In case we do not realize that this is pompous and incomprehensible, his fellow beneficiary, the Painter asks ‘How shall I understand you?’. The Poet presents his poem to a busy Timon, has an argument with Apemantus about whether poetry is all lies, and seems to get little benefit for his pains. At the end of the play he returns to Timon, who treats him with scabrous contempt and drives him away. So much for the Poet’s role in praising, comforting, or even earning himself a living; on every count this Poet fails, and the overall effect is to puncture the claims he, or we, might make for his art. Timon suggests that poets’ claims for their own importance are unearned and narcissistic.

The problem – or perhaps the joy – of WWSD? is that it’s always possible to find an alternative or contradictory viewpoint across the works. Take Europe: Shakespeare may be the great spokesman for either the leave or the remain EU campaigns, depending on whether we go with ‘Naught shall make us rue / If England to itself do rest but true’ (the closing lines of King John) or with the King of France’s wish for ‘neighbourhood and Christian-like accord / In the[…] sweet bosoms’ of England and France. In general, the answer to WWSD? is almost always: he’d do just what I’m already planning to do myself (support migrants, oppose Trump, vote for Brexit, or whatever), but with the verbal magic to make it sound so much better. Perhaps we read Shakespeare rather as we read our chosen newspaper: to have our own opinions and perspectives confirmed rather than challenged. Interpretation and enjoyment is bound up with a kind of confirmation bias.

This intrinsic ambiguity is true for Shakespeare’s own views on poetry. If the Poet in Timon of Athens is a parasite on the emotional and material fortunes of others – and the Poet in Julius Caesar is torn to pieces for his ‘bad verses’ – the poet figure of the Sonnets has a quite different status:

Not marble, nor the gilded monuments
Of princes, shall outlive this powerful rhyme (Sonnet 55)

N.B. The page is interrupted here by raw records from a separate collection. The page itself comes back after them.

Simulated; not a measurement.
{"formula": "Ca3Au4Zn4", "space_group": "Immm", "property": "orbital make-up of the electronic states", "method": {"name": "r²SCAN, with Löwdin's projections of the states", "program": "our DFT code", "known_error": "In our tests on 61 crystals, our DFT code and VASP agreed within 0.05 eV on a centre and 1 point on a share nine times in ten, but another choice of orbitals often changes a share by 10 to 60% of itself, and typically moves a centre by 0.1 eV, or by 0.3 for an early metal's d and 0.7 for a metal's p."}, "notes": ["Our DFT code projects the states on free atoms' orbitals, made orthogonal by Löwdin's method, and our own script averages over energy, so counts and shares are approximate.", "A shell's centre is the mean energy of the middle 80% of its filled states, over all its element's atoms, and its marks are the means around their 10% and 90% points. Its count includes its share of the bonds, so a formally empty shell has one too.", "In our tests against measurement (in arXiv:1505.05245 and arXiv:2007.11150), r²SCAN put the d states of Zn and Cd 1.6 to 3.2 eV too high.", "Energies are from the Fermi level, and states are counted down to −12 eV, or −17 for Zn 3d. A shell may have gaps between its marks, so its centre is a mean and needn't be a level. Weight in a distant band can pull a mark far out, and the centre too.", "Densities of states are of both spins, and are converged to about 5%, except beside narrow peaks and in dips. Those at the Fermi level are averaged over about 0.1 eV, so beside a steep edge they take in its tail.", "The empty d shell of Ca is projected on for the shares, and not for the counts.", "The d shell of Ca is wide enough to take in part of the neighbours' states, so its weight at the Fermi level can be too high.", "These states are calculated without spin–orbit coupling, which would split Au 5d."], "caution": "Some of these results are doubtful; see the notes after them.", "values": {"filled_shells": {"Au 5d": {"electrons_per_atom": 9.8, "centre_eV": -4.99, "lower_mark_eV": -6.2, "upper_mark_eV": -4.2}, "Zn 3d": {"electrons_per_atom": 10.0, "centre_eV": -7.53, "lower_mark_eV": -7.8, "upper_mark_eV": -6.8}}, "states_at_the_fermi_level_per_eV_per_atom": 0.41, "mean_states_per_eV_per_atom_in_ranges_from_the_fermi_level": {"−1.5 to 0 eV": 0.31, "−0.3 to 0 eV": 0.36, "0 to 0.3 eV": 0.43, "0 to 1.5 eV": 0.5}, "shares_at_the_fermi_level_percent": {"Ca 3d": 30, "Au 5d": 4, "the rest": 65}, "states_at_the_fermi_level_per_eV_per_atom_of_its_element": {"Ca 3d": 0.46, "Au 5d": 0.05, "Zn 3d": 0.006}}, "structure": {"cell": {"a": 4.293, "b": 7.285, "c": 14.35}, "sites": [["Ca", "2a", 0, 0, 0], ["Ca", "4j", 0.5, 0, 0.3726], ["Au", "4h", 0, 0.1964, 0.5], ["Au", "4i", 0, 0, 0.2189], ["Zn", "8l", 0, 0.3104, 0.3271]], "relaxed_in": "r²SCAN", "starting_structure": "a guess, made by putting other elements into another crystal's structure, and relaxing or resizing it with learned potentials"}, "ground_state": {"method": "r²SCAN", "program": "our DFT code", "energy_above_hull_meV_per_atom": 0, "magnetic_order": "none"}, "notes_on_the_results": {"notes": ["Within 1.5 eV of the Fermi level the density of states, per eV and atom and averaged over about 0.1 eV, is highest (0.57) at +1.10 eV. Within 1.5 eV of the Fermi level it is lowest (0.20) at −1.35 eV.", "The rest of the states lies in shells that aren't named, such as most elements' outer s, or in no orbital, as between the atoms. At the Fermi level it is so large that the named shells are a poor description. Most metals' empty p shells aren't projected on, so their neighbours' counts and shares take in part of that weight.", "The remaining notes are on the crystal's structure and ground state.", "Learned potentials relaxed some other structures of this formula and put them higher, and DFT didn't calculate them, so one may still be lower."]}, "run_times": {"this_property": ["Our DFT code, r²SCAN single point with density of states, 2 runs (11 atoms, 9×9×9 k-mesh, 16×16×16 k-mesh for the density of states): 56 to 66 s each on 16 vCPUs (AMD EPYC).", "Of these, the runs added for the analysis of the shells (methods run: r²SCAN) used 15 vCPU-minutes.", "Of these, the runs added for the analysis of the Fermi level (methods run: r²SCAN) used 18 vCPU-minutes.", "A calculation may also rest on runs that weren't added for it."]}}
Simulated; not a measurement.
{"formula": "Sr5Ge2Sb2", "space_group": "Cmce", "property": "orbital make-up of the electronic states", "method": {"name": "r²SCAN+rVV10, with Löwdin's projections of the states", "program": "our DFT code", "known_error": "In our tests on 61 crystals, our DFT code and VASP agreed within 0.05 eV on a centre and 1 point on a share nine times in ten, but another choice of orbitals often changes a share by 10 to 60% of itself, and typically moves a centre by 0.1 eV, or by 0.3 for an early metal's d and 0.7 for a metal's p."}, "notes": ["Our DFT code projects the states on free atoms' orbitals, made orthogonal by Löwdin's method, and our own script averages over energy, so counts and shares are approximate.", "A shell's centre is the mean energy of the middle 80% of its filled states, over all its element's atoms, and its marks are the means around their 10% and 90% points. Its count includes its share of the bonds, so a formally empty shell has one too.", "Energies are from the valence-band top, and states are counted down to −17 eV. A shell may have gaps between its marks, so its centre is a mean and needn't be a level. Weight in a distant band can pull a mark far out, and the centre too.", "The shares of the highest filled and the lowest empty state are means over any states that are degenerate with them. Those within 0.3 eV can differ, since a flatter band nearby can outweigh that state.", "The rest of the states lies in shells that aren't named, such as most elements' outer s, or in no orbital, as between the atoms. Most metals' empty p shells aren't projected on, so their neighbours' counts and shares take in part of that weight.", "The empty d shell of Sr is projected on for the shares, and not for the counts.", "The d shell of Sr is wide enough to take in part of the neighbours' states, so its weight in the filled states can be too high.", "These states are calculated without spin–orbit coupling, which would split Sb 5p.", "The remaining notes are on the crystal's structure and ground state.", "r²SCAN+rVV10 can choose the wrong magnetic order, or give one to a crystal that really has none."], "caution": "The crystal's structure or ground state is in some doubt; see the notes after the results.", "structure": {"cell": {"a": 16.777, "b": 8.518, "c": 8.523}, "sites": [["Sr", "4a", 0, 0, 0], ["Sr", "16g", 0.142, 0.1713, 0.331], ["Ge", "8f", 0, 0.1018, 0.6019], ["Sb", "8d", 0.1981, 0, 0]], "relaxed_in": "r²SCAN+rVV10", "starting_structure": "a calculated one from the Alexandria database"}, "values": {"filled_shells": {"Ge 4s": {"electrons_per_atom": 1.6, "centre_eV": -7.82, "lower_mark_eV": -9.5, "upper_mark_eV": -5.3}, "Ge 4p": {"electrons_per_atom": 3.6, "centre_eV": -1.64, "lower_mark_eV": -3.8, "upper_mark_eV": -0.4}, "Sb 5s": {"electrons_per_atom": 1.8, "centre_eV": -8.21, "lower_mark_eV": -8.4, "upper_mark_eV": -7.6}, "Sb 5p": {"electrons_per_atom": 4.9, "centre_eV": -1.3, "lower_mark_eV": -2.4, "upper_mark_eV": -0.5}}, "shares_within_0.3_eV_of_the_valence_band_top_percent": {"Sb 5p": 36, "Ge 4p": 31, "Sr 4d": 29, "the rest": 3}, "shares_within_0.3_eV_of_the_conduction_band_bottom_percent": {"Ge 4p": 48, "Sr 4d": 39, "Sb 5p": 8, "the rest": 5}, "shares_of_the_highest_filled_state_percent": {"Sb 5p": 45, "Sr 4d": 26, "Ge 4p": 25, "the rest": 4}, "shares_of_the_lowest_empty_state_percent": {"Ge 4p": 43, "Sr 4d": 34, "Sb 5p": 15, "the rest": 7}}, "ground_state": {"method": "r²SCAN+rVV10", "program": "our DFT code", "energy_above_hull_meV_per_atom": 66, "magnetic_order": "antiferromagnetic"}, "notes_on_the_results": {"notes": ["The remaining notes are on the crystal's structure and ground state.", "The ground state's band edges weren't searched for again with spin–orbit coupling, so its gap with that may be too wide.", "In r²SCAN+rVV10, a gap as narrow as this crystal's is often half the real one, or less."]}, "run_times": {"this_property": ["Our DFT code, r²SCAN+rVV10 single point with density of states, 2 runs (36 atoms, 36 k-points, 175-point k-mesh for the density of states, spin-polarised): 14 to 16 min each on 16 vCPUs (Intel Xeon).", "Of these, the runs added for the analysis of the shells (methods run: r²SCAN+rVV10) used 3.8 vCPU-hours.", "Of these, the runs added for the analysis of the band edges (methods run: r²SCAN+rVV10) used 4.4 vCPU-hours.", "A calculation may also rest on runs that weren't added for it."]}}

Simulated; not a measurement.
{"formula": "Ba2SnGe3", "space_group": "Fmmm", "property": "relaxed structure and formation energy", "method": {"name": "r²SCAN", "program": "dft", "known_error": "On alloys and other crystals with few anions or none in our tests, it missed measured formation enthalpies by 0.05 eV per atom and volumes by 1.5% on average. Its competing phases and elements may have used any of our builds. Put on one zero, their energies agreed within 0.13 meV per atom in nine of ten, but about one magnetic run in fifty ended in another state."}, "notes": ["A learned potential took the relaxation's first steps, and DFT finished it. No distortion of lower symmetry was looked for, except any that an order of spins or orbitals brings, so the crystal may be unstable against one.", "The values with spin–orbit coupling rest on a further run, with no atom moved. All the others leave it out.", "The hull is built from a list of measured and predicted phases of these elements, in the same method. Most of those were relaxed by a learned potential and then loosely by DFT, which in a few left the potential's cell as it was.", "The states at the Fermi level are averaged over about 0.1 eV.", "A label such as Ba1 counts that element's sites, in the structure's order.", "The formation energy is relative to bcc Ba, grey Sn and diamond Ge.", "Our list of phases has no other structure of this formula, so none was compared.", "r²SCAN puts grey tin, the reference for Sn, about 0.1 eV per atom too far below white tin, the metal (against the real difference in Mehl et al., arXiv:2010.07168). So a metal's formation energy can be about 0.1 eV too high for each Sn atom, as our fit to measured intermetallics also finds, with a wide scatter. That changes its energy above the hull only where elemental Sn is a competing phase."], "values": {"formation_energy_eV_per_atom": -0.545, "energy_above_hull_meV_per_atom": 103, "cohesive_energy_eV_per_atom": 3.71, "band_gap_eV": 0.0, "states_at_fermi_level_per_eV_per_atom": 0.43, "unenhanced_sommerfeld_coefficient_mJ_per_K2_per_mol_of_atoms": 1.02, "density_g_per_cm3": 5.5, "volume_Å3_per_atom": 30.78, "magnetic_order": "none", "formation_energy_with_spin_orbit_eV_per_atom": -0.546, "band_gap_with_spin_orbit_eV": 0.0, "states_at_fermi_level_with_spin_orbit_per_eV_per_atom": 0.43, "dimensions_of_bonding": 3, "is_polar": false, "nearest_neighbours_Å": {"Ge–Ge": 2.52, "Sn–Ge": 2.74, "Ba–Ge": 3.49, "Ba–Sn": 3.61}, "neighbours": {"Ba1": "4 Sn at 3.61 Å, 8 Ge (4 at 3.65 and 4 at 3.91 Å) and 2 Ba at 4.33 Å", "Ba2": "10 Ge (4 at 3.49, 4 at 3.58 and 2 at 3.70 Å) and 2 Sn at 3.75 Å", "Sn": "3 Ge (2 at 2.74 and 1 at 3.05 Å) and 6 Ba (4 at 3.61 and 2 at 3.75 Å)", "Ge1": "2 Ge at 2.52 Å (111° apart), 1 Sn at 3.05 Å and 6 Ba (4 at 3.65 and 2 at 3.70 Å)", "Ge2": "2 Ge at 2.52 and 2.57 Å, 1 Sn at 2.74 Å and 6 Ba (2 at 3.49, 2 at 3.58 and 2 at 3.91 Å)"}, "lowest_mixture_of_other_formulas": [{"formula": "BaGe2", "space_group": "Pnma", "share_of_atoms": 0.75, "formation_energy_eV_per_atom": -0.631, "structure_is_from": "the Materials Project"}, {"formula": "BaSn2", "space_group": "P-3m1", "share_of_atoms": 0.25, "formation_energy_eV_per_atom": -0.696, "structure_is_from": "the Materials Project"}], "energy_above_that_mixture_meV_per_atom": 103}, "structure": {"cell": {"a": 8.658, "b": 9.925, "c": 17.194}, "sites": [["Ba", "8f", 0.25, 0.25, 0.25], ["Ba", "8h", 0, 0.2478, 0], ["Sn", "8i", 0, 0, 0.1645], ["Ge", "8i", 0, 0, 0.3418], ["Ge", "16n", 0.2393, 0, 0.4254]], "relaxed_in": "r²SCAN", "before_relaxation": {"source": "a calculated one from the Alexandria database", "space_group": "Fmmm", "cell": {"a": 9.588, "b": 9.832, "c": 15.882}, "sites": [["Ba", "8f", 0.25, 0.25, 0.25], ["Ba", "8h", 0, 0.25, 0], ["Sn", "8i", 0, 0, 0.1664], ["Ge", "8i", 0, 0, 0.342], ["Ge", "16n", 0.2392, 0, 0.4187]]}}, "notes_on_the_results": {"notes": ["No moments survive from a start with parallel spins."]}, "run_times": {"relaxation_and_ground_state": ["The learned potential PET-MAD, first guess at the structure, which DFT may not use (12 atoms): 10 s on 4 vCPUs (Intel Xeon).", "r²SCAN single point, 3 runs (12 atoms): from 14 s (96 k-points, light settings) to 23 s (96 k-points, spin-polarised, light settings) on 4 vCPUs (AMD EPYC), summing to 53 s.", "r²SCAN single point (12 atoms, 256 k-points): 9 s on 16 vCPUs (AMD EPYC).", "r²SCAN relaxation, 2 runs (12 atoms, 128 k-points): 16 s (6 steps) and 23 s (10 steps) on 16 vCPUs (AMD EPYC).", "r²SCAN single point with band energies (12 atoms, 128 k-points, bands at 110 k-points): 16 s on 16 vCPUs (AMD EPYC).", "r²SCAN single point with density of states (12 atoms, 63 k-points, 504-point k-mesh for the density of states): 15 s on 16 vCPUs (AMD EPYC).", "r²SCAN+SOC single point with density of states (12 atoms, 63 k-points, 504-point k-mesh for the density of states): 45 s on 16 vCPUs (AMD EPYC).", "Together these used 37 vCPU-minutes."]}}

This poet would be worthy of recognition and celebration, even four hundred years after ‘death and all-oblivious enmity’. In the face of our own inevitable extinction, what remains is poetry. We only know Shakespeare died 400 years ago because of the words. Across his plays and poetry, he has amply enacted the memorial premise of the sonnets. So perhaps the answer to WWSD? on the question of his own anniversary celebrations is, he’d accept the honour proudly. Perhaps he would share it with his fellow actors with whom he worked collaboratively for almost two decades (imagine Shakespeare’s Oscar speech). I like to imagine him hugging to himself the secret glee that he had outlived his audacious contemporary Christopher Marlowe so decisively. But above all, he would accept as his due the confirmation of his own bold claim, that his ‘powerful rhyme’ had indeed outlived almost everything else.